General RAM was easy, but GPU RAM seems to be an issue.

On Google Colab I found /opt/bin/nvidia-smi (needed by GPUtil), but it seems to be always starting with 95% GPU memory used. Any idea why? Here is a quickly-made memory debug function:

# memory footprint support libraries/code
!ln -sf /opt/bin/nvidia-smi /usr/bin/nvidia-smi
!pip install gputil
!pip install psutil
!pip install humanize

import psutil
import humanize
import os
import GPUtil as GPU
GPUs = GPU.getGPUs()
# XXX: only one GPU on Colab and isn't guaranteed
gpu = GPUs[0]

def printm():
  process = psutil.Process(os.getpid())
  print("Gen RAM Free: " + humanize.naturalsize( psutil.virtual_memory().available ), " I Proc size: " + humanize.naturalsize( process.memory_info().rss))
  print('GPU RAM Free: {0:.0f}MB | Used: {1:.0f}MB | Util {2:3.0f}% | Total {3:.0f}MB'.format(gpu.memoryFree, gpu.memoryUsed, gpu.memoryUtil*100, gpu.memoryTotal))

printm()

So when run before anything else in the notebook I get:

Gen RAM Free: 11.6 GB  | Proc size: 666.0 MB
GPU RAM Free: 566MB | Used: 10873MB | Util  95% | Total 11439MB

I think restarting the runtime gets you pretty much the same instance, only once in many re-connects I saw GPU utilization of 0% at the beginning of the run. Most of the time I get 95% used before anything happened.

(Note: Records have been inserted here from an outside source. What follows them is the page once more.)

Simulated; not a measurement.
{"formula": "K2CuCl4·2H2O", "space_group": "P4_2/mnm", "property": "band gap", "method": {"name": "HSE06, without phonons or spin–orbit coupling", "program": "dft", "known_error": "In our tests on nine magnetic oxides of copper, HSE06's gap was always wider than the measured one, by 1.4 eV on average."}, "notes": ["The least direct gap is taken within one spin.", "Excitations within a partly filled d shell can absorb light far below this gap.", "The remaining notes are on the crystal's structure and ground state.", "r²SCAN can choose the wrong magnetic order, or give one to a crystal that really has none."], "values": {"band_gap_eV": 3.39, "gap_type": "between opposite spins", "valence_top_at": "Γ", "conduction_bottom_at": "Γ", "least_direct_gap_eV": 3.72, "least_direct_gap_at": "Γ", "sizes_of_the_largest_moments_within_atomic_spheres_μB": {"Cu": 0.74}}, "structure": {"cell": {"a": 7.433, "c": 7.878}, "sites": [["K", "4d", 0, 0.5, 0.25], ["Cu", "2a", 0, 0, 0], ["O", "4e", 0, 0, 0.2471], ["H", "8j", 0.0757, 0.0757, 0.3201], ["Cl", "4f", 0.2164, 0.2164, 0], ["Cl", "4g", 0.2769, 0.7231, 0]], "relaxed_in": "r²SCAN", "starting_structure": "a measured one from the Crystallography Open Database"}, "ground_state": {"method": "r²SCAN", "program": "dft", "energy_above_hull_meV_per_atom": 3, "band_gap_eV": 1.51, "magnetic_order": "ferromagnetic"}, "notes_on_the_results": {"notes": ["The valence top is in the majority spin, and the conduction bottom in the other."]}, "run_times": {"this_property": ["HSE06 single point with band energies (26 atoms, 3×3×3 k-mesh, bands at 6 k-points, spin-polarised): 82 s on 16 vCPUs (AMD EPYC)."]}}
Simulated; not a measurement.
{"formula": "MnNi2", "space_group": "I4_1/amd", "property": "Bader charges", "method": {"name": "r²SCAN, with Bader's analysis of the density", "program": "our DFT code", "known_error": "In our tests on over 100 crystals, our DFT code's and VASP's mean charges of an element differed by 0.01 e in the median, and by about 0.3 e at most, in perchlorates, where our DFT code's match a calculation with all the electrons."}, "notes": ["Sites are numbered by element in the order of the structure's list, and are given only where an element's atoms differ by 0.05 e or more.", "A Bader charge is not an oxidation state: in a salt it's usually smaller, and in an alloy it also counts how the atoms share the space.", "Our own script averages the atoms' charges, and gives any maximum of the density on a bond between two like atoms of a non-metal or metalloid to those atoms.", "Electrons between the atoms, as in an electride, count as an atom's unless the density has a maximum there.", "The remaining notes are on the crystal's structure and ground state.", "r²SCAN can give a metal moments that are too large, or that the real one lacks, and can choose the wrong order.", "r²SCAN's large moments on Mn made several metals' volumes over 5% too large in our tests."], "caution": "The crystal's structure or ground state is in some doubt; see the notes after the results.", "values": {"mean_charges_e": {"Mn": 0.61, "Ni": -0.3}, "charges_of_unlike_sites_e": {"Ni1": -0.25, "Ni2": -0.36}, "mean_basin_volumes_Å3": {"Mn": 10.6, "Ni": 12.0}}, "structure": {"origin_choice": 2, "cell": {"a": 3.547, "c": 21.95}, "sites": [["Mn", "8e", 0, 0.25, 0.2954], ["Ni", "8e", 0, 0.25, 0.125], ["Ni", "8e", 0, 0.25, 0.793]], "relaxed_in": "r²SCAN", "starting_structure": "a calculated one from the Alexandria database"}, "ground_state": {"method": "r²SCAN", "program": "our DFT code", "energy_above_hull_meV_per_atom": 40, "magnetic_order": "ferromagnetic", "kind_of_order_is_decided_in_this_method": false}, "notes_on_the_results": {"notes": ["The remaining notes are on the crystal's structure and ground state.", "The magnetic order is undecided, since the lowest states are too close to rank with confidence."]}, "run_times": {"this_property": ["Our DFT code, r²SCAN single point with Bader charges (12 atoms, 675 k-points, spin-polarised): 36 s on 16 vCPUs (AMD EPYC)."]}}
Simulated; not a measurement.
{"formula": "MgRhZn2", "space_group": "P4/mmm", "property": "electric field gradients and quadrupole couplings", "method": {"name": "r²SCAN", "program": "dft", "known_error": "In our tests on 74 crystals, 83 quadrupole couplings of various elements lay typically 10% from the measured ones, and within 25% four times in five, though small ones can be far off."}, "notes": ["The gradients are for atoms at rest. Vzz is the tensor's principal value of largest size. A coupling is the size of eQVzz/h, for the isotope's tabulated quadrupole moment Q (Stone, IAEA, INDC(NDS)-0833, 2021)."], "caution": "Some of these results are doubtful; see the notes after them.", "values": {"sites": {"Mg": {"Vzz_1e21_V_per_m2": 1.2, "asymmetry": 0.0, "isotope": "25Mg", "quadrupole_coupling_size_MHz": 5.77, "highest_NQR_line_MHz": 1.73}, "Rh": {"Vzz_1e21_V_per_m2": null}, "Zn": {"Vzz_1e21_V_per_m2": 3.78, "asymmetry": 0.22, "Vzz_axis": "at right angles to c", "isotope": "67Zn", "quadrupole_coupling_size_MHz": 11.2, "highest_NQR_line_MHz": 3.32}}}, "structure": {"cell": {"a": 3.837, "c": 3.898}, "sites": [["Mg", "1a", 0, 0, 0], ["Rh", "1c", 0.5, 0.5, 0], ["Zn", "2e", 0, 0.5, 0.5]], "relaxed_in": "r²SCAN", "starting_structure": "a calculated one from the Alexandria database"}, "ground_state": {"method": "r²SCAN", "program": "dft", "energy_above_hull_meV_per_atom": 55, "magnetic_order": "none"}, "notes_on_the_results": {"notes": ["In 10²¹ V/m², Vzz comes out as +0.04 (asymmetry 0.00) at Rh. That isn't given as a value, since it changes much with the k-points.", "At Mg, a coarser mesh of k-points may change the gradient by up to a quarter, or by 0.04 × 10²¹ V/m² where it is small.", "The remaining notes are on the crystal's structure and ground state.", "Another structure of this formula, one from Alexandria in space group I4/mmm, lies 37 meV per atom below the crystal."]}, "run_times": {"this_property": ["r²SCAN single point with electric field gradients (4 atoms, 17,100 k-points): 25 s on 16 vCPUs (Intel Xeon).", "r²SCAN single point with electric field gradients (4 atoms, 6,750 k-points): 38 s on 4 vCPUs (Intel Xeon).", "Together these used 9.2 vCPU-minutes."]}}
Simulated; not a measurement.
{"formula": "NaYIn4S8", "space_group": "R3m", "property": "spin–orbit splittings at the band edges", "method": {"name": "r²SCAN with spin–orbit coupling", "program": "dft", "known_error": "In our tests on 11 semiconductors with no atom heavier than tellurium, r²SCAN's split-off energies were typically 5% under the measured ones (in Carrier and Wei, arXiv:cond-mat/0403409), while its gaps are usually too narrow, and its spin splittings have had only one test against measurement (Sakano et al., arXiv:1205.3005)."}, "notes": ["The bands, and so the gap, were made self-consistent with spin–orbit coupling, with no atom moved.", "Coordinates of k are in the reciprocal axes of the conventional cell."], "values": {"r²SCAN_gap_without_the_coupling_eV": 1.04, "r²SCAN_gap_with_the_coupling_eV": 1.02, "valence_top_at": "near k = (0.02, 0.02, 0)", "conduction_bottom_at": "Γ", "valence_spin_splitting_meV": 6, "valence_spin_splitting_coefficient_α_eV_Å": 0.12, "conduction_spin_splitting_meV": 0, "conduction_spin_splitting_coefficient_α_eV_Å": "under 0.05"}, "structure": {"cell": {"a": 7.791, "c": 19.314}, "sites": [["Na", "3a", 0, 0, 0], ["Y", "3a", 0, 0, 0.3657], ["In", "3a", 0, 0, 0.7489], ["In", "9b", 0.1584, 0.8416, 0.2082], ["S", "3a", 0, 0, 0.1339], ["S", "3a", 0, 0, 0.6134], ["S", "9b", 0.1575, 0.8425, 0.4599], ["S", "9b", 0.1759, 0.8241, 0.9485]], "relaxed_in": "r²SCAN", "starting_structure": "a calculated one from the Alexandria database"}, "ground_state": {"method": "r²SCAN", "program": "dft", "energy_above_hull_meV_per_atom": 51, "magnetic_order": "none"}, "notes_on_the_results": {"notes": ["Without the coupling, neither edge is a threefold level that lies clear of the other bands, so no split-off energy is given.", "Spins at the valence edge: the band's two branches lie 6.1 meV apart. The edge lies 0.034 Å⁻¹ from Γ, where time reversal makes them meet, and 1.6 meV higher than the band there. Near Γ they part by 2αk, with a linear coefficient α of 0.12 eV Å across [0 0 1] and next to nothing along it. The spins circle round the point at right angles to k, in Rashba's pattern. Their component along any one axis makes up at most 50% of their squared length, with each direction of k weighted by its splitting squared. Rashba's pattern makes up 100% of the spins' squared length, with the same weights.", "Spins at the conduction edge: the band's two branches lie within 1 meV of each other. Near Γ they have no splitting that is linear in k, or one with a coefficient under 0.05 eV Å. The fit gives about 0.047, which is too small to be resolved here.", "The remaining notes are on the crystal's structure and ground state.", "At its size, the gap in r²SCAN is typically 20 to 40% too narrow, by our tests, and can be under half the real one."]}, "run_times": {"this_property": ["r²SCAN+SOC single point with band energies (14 atoms, 3×3×3 k-mesh, with a search for the band edges over many further k-points): 52 s on 16 vCPUs (Intel Xeon)."]}}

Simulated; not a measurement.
{"formula": "Hg2GeTe4", "space_group": "I-4", "property": "band gap", "method": {"name": "HSE06, without phonons or spin–orbit coupling, but for the values that name the coupling", "program": "dft", "known_error": "In our tests on 27 semiconductors to which it gave under 1 eV, HSE06 missed the measured gap by 0.2 eV on average."}, "notes": ["The change that spin–orbit coupling makes to the gap is from HSE06 made self-consistent with it.", "In our tests on 16 gaps under 4 eV, HSE06 with the coupling was 0.2 eV narrower than measured on average, and it can be 1 eV narrower in an ionic crystal.", "The remaining notes are on the crystal's structure and ground state.", "The ground state's two gaps alone don't show whether spin–orbit coupling has inverted the bands."], "structure": {"cell": {"a": 6.129, "c": 12.134}, "sites": [["Hg", "2a", 0, 0, 0], ["Hg", "2c", 0, 0.5, 0.25], ["Ge", "2b", 0, 0, 0.5], ["Te", "8g", 0.1985, 0.2653, 0.6347]], "relaxed_in": "r²SCAN+rVV10", "starting_structure": "a calculated one, made by putting other elements into a structure from the Materials Project or the Crystallography Open Database and relaxing it with the learned potential PET-OMat"}, "values": {"band_gap_eV": 0.79, "gap_type": "direct", "valence_top_at": "Γ", "conduction_bottom_at": "Γ", "least_direct_gap_eV": 0.79, "band_gap_with_spin_orbit_eV": 0.49, "least_direct_gap_with_spin_orbit_eV": 0.49}, "measured": ["Measured: band gap 0.4 eV (polycrystal, Goldsmid-Sharp estimate from the measured Seebeck maximum)."], "ground_state": {"method": "r²SCAN+rVV10", "program": "dft", "energy_above_hull_meV_per_atom": 0, "band_gap_eV": 0.43, "band_gap_with_spin_orbit_eV": 0.19, "magnetic_order": "none"}, "run_times": {"this_property": ["HSE06 single point with band energies (7 atoms, 75 k-points, bands at 3 k-points): 14 s on 16 vCPUs (AMD EPYC 9R45).", "HSE06+SOC single point (7 atoms, 75 k-points): 2.4 min on 16 vCPUs (AMD EPYC).", "HSE06+SOC single point with band energies (7 atoms, 75 k-points, bands at 3 k-points): 2.9 min on 32 vCPUs (Intel Xeon).", "Together these used 2.3 vCPU-hours."]}}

Either this util doesn’t report the right numbers, or I got tied to a GPU instance that doesn’t clear its memory, or Google found a way to share one GPU between multiple users, giving only 5% to each user - so only 566MB GPU RAM is practically available for the runs?

Just before the notebook crushes in running:

learn.fit(lr, 3, cycle_len=1, cycle_mult=2)

I get:

lr=np.array([1e-4,1e-3,1e-2])
printm()

Gen RAM Free: 7.3 GB  | Proc size: 5.2 GB
GPU RAM Free: 168MB | Used: 11271MB | Util:  99% | Total: 11439MB

So clearly there is almost no GPU memory left and so it crushes with cuda out-of-memory error.

At the very least now I can see numerically why the notebook can’t complete the run.

Also I discovered that if that output is correct their GPU is only 11GB and not 22GB as it is supposed to be according to the spec.

Do you also see 95% GPU memory utilization when you run this little memory dump function on Google Colab? In which case we get 13GB RAM and 566MB GPU RAM for each instance.